How else to explain, for example, Pelosi's mealy-mouthed response to the all-important question of war with Iraq. The only member of the Democratic leadership to vote against the president's resolution on the use of force, she had been unequivocal in her opposition to the war. "I have not seen," she said in September following a White House meeting with President Bush, "intelligence to justify the action that the president is suggesting."
But there she was, just 72 hours after her historic ascendance to her new post, vowing to back the president -- even if he decides to unilaterally attack Iraq without U.N. approval. "If our young people are called to duty," she said, "certainly we'll support the action of the president."

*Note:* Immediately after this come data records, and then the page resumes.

Computed properties of Ca3ZnO4 (P-43m)

This crystal was built from CdO (Fm-3m) by relaxing it anew from the zinc blende structure, then replacing 25% of the Cd by Zn in an ordered pattern, then replacing Cd by Ca.

Method
Structure relaxed by PBE in the program GPAW. Also run on that structure: the hybrid HSEsol (VASP). Relaxed separately: the machine-learned potential MACE-MPA-0 and r2SCAN (VASP).

Computing times, on virtual CPUs of a shared server
Method | k-points | One run
PBE (GPAW) | 5×5×5 | 2.4 min on 2 CPUs
r2SCAN (VASP) | 5×5×5 | not given
HSEsol (VASP) | 3×3×3 | not given
MACE-MPA-0 | n/a | under 1 s on 1 CPU
One run is the wall time to compute the 8-atom cell from scratch, at fixed geometry with those k-points, plus any analysis of its bands, orbitals and charges, which differs between methods.

Structure
{"space_group": "P-43m (No. 215)", "abc_angstrom": [5.085, 5.085, 5.085], "angles": [90, 90, 90], "sites": [["Zn", "1a", 0, 0, 0], ["Ca", "3c", 0, 0.5, 0.5], ["O", "4e", 0.2342, 0.2342, 0.2342]]}

Ca has 4 O at 2.25 Å; Zn has 4 O at 2.06 Å.

Properties
Property | PBE | HSEsol | MACE-MPA-0 | r2SCAN
Band gap (eV) | 2.45 | 3.81 | n/a | 2.87
Formation energy (eV/atom) | −2.378 | n/a | −2.546 | −2.614
Volume per atom (Å³) | 16.44 | n/a | 16.70 | 16.11
Bulk modulus (GPa) | n/a | n/a | 74 | n/a
Harmonic-mean electron mass (m_e) | 0.376 | n/a | n/a | 0.385

In PBE the valence edge is mainly O p; the conduction edge is mainly Zn s and O s.

Stability
At 0 K, MACE-MPA-0 finds no imaginary vibration in a supercell of 64 atoms.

Computed properties of IrRhP2S2 (P21)

IrRhP2S2 was built from IrSbS (P213) by replacing Sb by P, then replacing 50% of the Ir by Rh in an ordered pattern.

Our DFT code relaxed the cell in HSE06, with our DFT code's soft PAW datasets, plane waves to 420 eV, Gaussian smearing of 0.02 eV. That geometry also served for SCAN (GPAW). A copy was also relaxed with r2SCAN (our DFT code) and the machine-learned potential MACE-MPA-0.

Computing times, on virtual CPUs of a shared AMD EPYC server
Method | k-points | One run
HSE06 (our DFT code) | 4×4×4 | 86 s on 2 CPUs
r2SCAN (our DFT code) | 4×4×4 | 46 s on 1 CPU
SCAN (GPAW) | 4×4×4 | not given
r2SCAN-L (VASP) | 4×4×4 | not given
RS-DDH (our DFT code) | 3×3×3 | 49 s on 1 CPU
MACE-MPA-0 | n/a | under 1 s on 1 CPU
One run is the wall time to compute the 12-atom cell from scratch, at fixed geometry with those k-points, plus any analysis of its bands, orbitals and charges, which differs between methods. One run of RS-DDH (our DFT code) leaves out the run for its permittivity.

Spin-orbit coupling is left out of the properties listed below, though the crystal holds Ir. The formation energy's elemental references include orthorhombic P and the S8 molecule.

{"space_group": "P21 (No. 4)", "abc_angstrom": [5.633, 5.633, 5.633], "angles": [90, 90.01, 90], "sites": [["S", "2a", 0.6395, 0.1099, 0.609], ["S", "2a", 0.859, 0.3901, 0.1108], ["P", "2a", 0.1391, 0.3889, 0.6112], ["P", "2a", 0.3608, 0.1105, 0.1103], ["Rh", "2a", 0.7449, 0.9953, 0.0045], ["Ir", "2a", 0.2452, 0.0054, 0.4943]]}

Band gap (eV): HSE06 gives 2.53, r2SCAN gives 1.90, SCAN gives 2.05
Formation energy (eV/atom): HSE06 gives −0.961, r2SCAN gives −0.876, MACE-MPA-0 gives −0.734
Volume per atom (Å³): HSE06 gives 14.90, r2SCAN gives 15.16, MACE-MPA-0 gives 15.68
Bulk modulus (GPa): MACE-MPA-0 gives 172
Shear modulus (GPa): MACE-MPA-0 gives 103
Debye temperature from elasticity (K): MACE-MPA-0 gives 492

In HSE06 the gap is indirect.

At 0 K, HSE06 finds no imaginary vibration at the zone centre.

I had to turn up the volume on my TV set to make sure I was hearing her right. Sure enough, pod Pelosi was coming out foursquare in favor of backing our fighting men and women -- having conveniently skipped right over the question of whether they should be put on the front lines in the first place.
And when Russert asked her to reconcile this with her previous opposition, she dismissed him with a curt, "That's neither here nor there now. Let's put that aside." And so they did. Even when the specter of Pelosi's former self appeared and suggested, "I do think that we can raise some questions before sending [our troops] into harm's way," she still refused to raise even a single one. Who then, if not one of the heads of the, nominally, opposition party is going to raise these questions? Paul Wolfowitz, perhaps?

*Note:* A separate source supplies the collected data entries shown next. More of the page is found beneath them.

Li2MgZnF6 (P4/mmm)

Li2MgZnF6 was derived from Li2MgHgF6 (P4/mmm; itself made from KMgH3 by substitution) by replacing Hg by Zn.

How was it computed?
The geometry is from r2SCAN+D3(BJ) (VASP, 520 eV cutoff) under symmetry constraints. Values from rev-vdW-DF2 (VASP) follow a separate relaxation.

Computing times, on virtual CPUs of a shared Intel Xeon server
Method | k-points | One run
r2SCAN+D3(BJ) (VASP) | 8×8×4 | 4.2 min on 4 CPUs
rev-vdW-DF2 (VASP) | 8×8×4 | 3.1 min on 6 CPUs
r2SCAN+D4 (VASP) | 8×8×4 | 13 min on 1 CPU
One run is the wall time to compute the 10-atom cell from scratch, at fixed geometry with those k-points, plus any analysis of its bands, orbitals and charges, which differs between methods.

A machine-learned potential finds that this structure, once disturbed, distorts and gains at least 214 meV per atom.

Where are the atoms?
The crystal is tetragonal (P4/mmm). Its primitive cell in JSON:
{"lattice_angstrom": [[3.8961, 0.0, 0.0], [0.0, 3.8961, 0.0], [0.0, 0.0, 7.803]], "species": ["Li", "Li", "F", "F", "F", "F", "F", "F", "Mg", "Zn"], "fractional": [[0.0, 0.0, 0.7571], [0.0, 0.0, 0.2429], [0.0, 0.5, 0.0], [0.5, 0.0, 0.0], [0.5, 0.5, 0.7557], [0.0, 0.5, 0.5], [0.5, 0.0, 0.5], [0.5, 0.5, 0.2443], [0.5, 0.5, 0.0], [0.5, 0.5, 0.5]]}

Mg has 6 F at 1.91 to 1.95 Å; Zn has 6 F at 1.95 to 1.99 Å.

What does the calculation predict?
Property | r2SCAN+D3(BJ) | rev-vdW-DF2
Band gap (eV) | 4.12 | 3.47
Formation energy (eV/atom) | −2.984 | −2.827
Volume per atom (Å³) | 11.84 | 12.28
Harmonic-mean electron mass (m_e) | 0.622 | 0.605

In r2SCAN+D3(BJ) the gap is indirect; the valence edge is mainly Zn d and F p; the conduction edge is mainly F s and Zn s.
Computed properties of Sr2IrO2S2 (I4/mmm)

The starting structure is that of Sr2IrO4 (I4/mmm), with 1/2 of the O replaced by S in one ordered arrangement.

We optimised the atoms and lattice with plane-wave PBEsol in Quantum ESPRESSO, keeping the symmetry. We then ran SCAN (VASP) on the result. For comparison we relaxed it with the machine-learned potential MACE-MPA-0.

Computing times, on virtual CPUs of a shared server
Method | k-points | One run
PBEsol (Quantum ESPRESSO) | 9×9×9 | 2.2 min on 8 CPUs
SCAN (VASP) | 9×9×9 | not given
MACE-MPA-0 | n/a | under 1 s on 1 CPU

She was similarly compliant when it came to the president's handling of the war on terrorism. Unlike her counterpart in the Senate, Tom Daschle, who chided Bush for not having "made any real progress" in the war on terror, Pelosi gave the president two thumbs up, contending that when it comes to combating terror, Americans "are in better shape now than we were last year."
Pelosi even tried to put a positive spin on the fact that Osama bin Laden is still on the loose -- and, according to U.S. intelligence, very much alive -- making the startling claim that the al-Qaida mastermind isn't really "such an essential piece" of the war on terrorism. And John Muhammad was only tangentially involved with the sniper attacks, I suppose. So we have reason enough to bomb Iraq into the Stone Age, but Osama isn't worth losing sleep over?
Turning her gaze on the smoldering ruins of Election Night 2002, Pelosi offered up some Churchillian language. "Never again," she promised, "will you see a situation where the Democratic Party will go forth into an election with the Republicans characterizing who we are, but without a Democratic message to inoculate against that mischaracterization." But when she tried her hand at delivering that message, the best she could manage were shopworn banalities about plans to "grow the economy" and "create jobs." I'm afraid that inoculation is in need of a serious booster shot.
To hear pod Pelosi tell it, her leadership role is all about finding the political middle. "We must seek our common ground with the administration," she told Russert. And I lost count of the number of times she used the word "consensus" during her appearance. In truth, the last thing the Democrats need right now is another champion of compromise -- another Dick Gephardt. Why does she think he stepped down in the first place? Because he didn't seek enough consensus?
"She has got her beliefs," Pelosi's communications director, Brendan Daly, helpfully explains. "But we are here to win, and she understands that to do that you need to be in the middle." Well, congratulations. Because based on Pelosi's inaugural appearances as minority leader-elect, yet another soulless middle-of-the-road leader is precisely what the Democrats -- and the country -- are about to get.
What is it about our system that the minute politicians are given a chance to lead, all they want to do is follow the pack? If the Democrats are really looking for a leader to help them return to power, the position, it seems, is still open.